In many ways, Rhone v. Schneider is a very typical dispute over social media evidence. When a case begins, parties need to identify if there might be discoverable evidence on their opponent’s social media pages. That often means doing casual searches, which can turn up potentially relevant information. However, those casual searches are not often admissible in court, which is why the courts need to step in an determine if social media will be relevant to the case. “Ideally, you want to subpoena someone’s Internet Service Provider to obtain information on their user activity which would include dates, times, login information and sites visited in order to get an understanding of their activity.” says Barba. “But that is not always feasible, so you have to find out what you can through other means.”
However, e-discovery experts say that that courts are just beginning to wrestle with these issues. “I will say that not all judges are still treating social media evidence as the equivalent of magic, but instead asking the basic legal questions that they should have been all along,” says Mike Simon, attorney and e-discovery consultant with Seventh Samurai in Boston.

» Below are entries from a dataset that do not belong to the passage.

Ga2Pt2Ba2B in C2/m, monoclinic
functional: ML-DFT (r2SCAN)
longitudinal acoustic velocity: 3.12 km s⁻¹

Co2GeSe4 in Fd-3m, cubic
functional: ML-DFT (r2SCAN)
longitudinal acoustic velocity: 4.36 km s⁻¹

Ta4Ti5MnIn in I212121
functional: ML-DFT (r2SCAN)
imaginary part of the interband dielectric function at 2 eV: 23.9

Ti2AgCoSr in P4/nmm, tetragonal
functional: ML-DFT (r2SCAN)
volume-normalised absorption cross-section of a small spherical particle in water over 400–700 nm: 16.9 μm²/μm³

C6H12N6O10Cd in P-1, triclinic
functional: ML-r2SCAN+rVV10
maximum phonon gap width Δω_max: 1363 cm⁻¹

Nb3Mg4O10 in I4/mmm, tetragonal
functional: ML-DFT (r2SCAN)
volume-normalised absorption cross-section of a small spherical particle in water over 700–1350 nm: 24.2 μm²/μm³

perovskite CaSnO3(010)/zinc-blende ZnTe(110) stack
functional: ML-r2SCAN+rVV10
shortest nearest-neighbor distance across the interface: 1.98 Å

Ti3Rh5/diamond(100)
functional: ML-r2SCAN with HSE06 band edges
remark: this method failed a lab check
ΦBp: 1.19 eV

Al4ThC4 in I4/m, tetragonal
functional: ML-r2SCANh
estimated minimum vertical gap between the valence and conduction bands: 1.08 eV

VAg2Hg2F8 in P-4m2
functional: ML-r2SCAN+rVV10
color coordinate L*: 39.4

Ni4B in Ccce, orthorhombic
functional: ML-DFT (r2SCAN)
imaginary part of the interband dielectric function at 5 eV: 6.71

Zn4CrCo in P6/mmm, hexagonal
functional: ML-DFT (r2SCAN)
imaginary dielectric function ε2(633 nm): 23.1

VTi2Ca in P4/mmm, tetragonal
functional: ML-DFT (r2SCAN)
opaque-surface solar absorptance α_sol: 45.5 %

Sc2Pt4Sb3 in I-4m2
functional: ML-DFT (r2SCAN)
imaginary part of the interband dielectric function at 0.75 eV: 24.0

LaSn3 on AlAs(110)
functional: ML-r2SCAN with HSE06 band edges
remark: this method failed a lab check
ΦBp: 1.10 eV

LaCoInTe3 in P21
functional: ML-r2SCAN+rVV10
estimated band-gap deformation potential dE_g/d ln V: 2.68 eV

Properties predicted by machine learning (not first-principles results)

crystal, symmetry, system, functional, remark, result
junction between Cd0.1875Zn0.8125Se and GaAs0.25P0.625Sb0.125 on GaAs(110), -, -, ML-HSE06 + spin-orbit coupling, this method failed a lab check, valence band offset E_v(first layer) − E_v(second layer) -0.82 eV
Al5Co2Ni15Sb2, P4/mmm, "Al/Co site exchange, charge: 0", ML-DFT-r2SCAN, -, close anti-site pair energy 0.02 eV
Cu3Pd2, C2/m, (0 0 1)-oriented surface, ML-DFT-r2SCAN, -, specific surface energy 1.67 J/m^2
Tm15SbO24, R3, (40-41) surface, ML-DFT-r2SCAN, -, specific surface energy 1.16 J/m^2
Ac2LiNbO6, P2_1/c, (0 1 1)-oriented surface, ML-DFT-r2SCAN, -, VBM depth below vacuum 5.12 eV
Mg2La/Ge(111) metal-semiconductor junction, -, -, ML-DFT-r2SCAN, -, interfacial energy σ -1.10 J/m^2
LaTiAl3Ni4Sn, Pm, -, ML-DFT-HSE06, -, predicted bandgap 0.00 eV
glassy silicon calcium aluminum oxynitride (Si0.5Ca0.29Al0.21O0.819N0.524), -, -, ML-r2SCAN+rVV10, a learned potential made the glass, density ρ 2.89 g cm⁻³
glassy Se0.68Sb0.14Ge0.1Al0.08, -, -, an ML model of a learned potential, -, density ρ 4.45 g cm⁻³
As4In2MgSn, I-42m, Cd interstitial, "an ML model of the study of a defect (r2SCAN+rVV10, against HSE06's band edges)", further charges may be stable, ΔE_f of the defect at midgap under optimal growth conditions for its formation 1.47 eV
K8OSe3, C2/c, -, ML-DFT-r2SCAN, -, ΔH_f -1.25 eV per atom
glassy zirconium aluminum tin oxynitride (Zr0.44Al0.32Sn0.24O1.679N0.107), -, -, ML-r2SCAN with HSE06's shift, a learned potential made the glass; this method failed a lab check, predicted Tauc optical gap 4.05 eV
BiVO4(11-1) [C2/c] covered by Ca2Nb2O7(110) [Fd-3m], -, -, ML-r2SCAN+rVV10 with HSE06 band edges, -, valence band offset E_v(film) − E_v(substrate) 0.34 eV
amorphous SiO2/HfO2 with an oxide layer of 75% Tb and 25% Te, -, -, ML-DFT-r2SCAN, a learned potential made the glass; this method failed a lab check; the HfO2 is largely crystalline, threshold voltage shift ΔV_th -0.435 V
Lu2Mg3O6, Fddd, "(1 0 1)-oriented surface, from the bulk band edges", ML-DFT-HSE06, -, VBM depth below vacuum 6.33 eV
glassy Hf0.93Lu0.07O1.96, -, -, ML-r2SCAN+rVV10, a learned potential made the glass, Young's modulus of elasticity 149 GPa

Courts will increasingly be asked to find new ways to authenticate or validate relevant sources of information on social media. Obtaining information from social media vendors is not always viable, but if courts can compel litigants to provide the information, it may help settle more such disputes early in the process. “This ruling might be applicable in all cases, but it is one indication of how the courts are going to use the amended proportionality rules in social media disputes,” says Halter.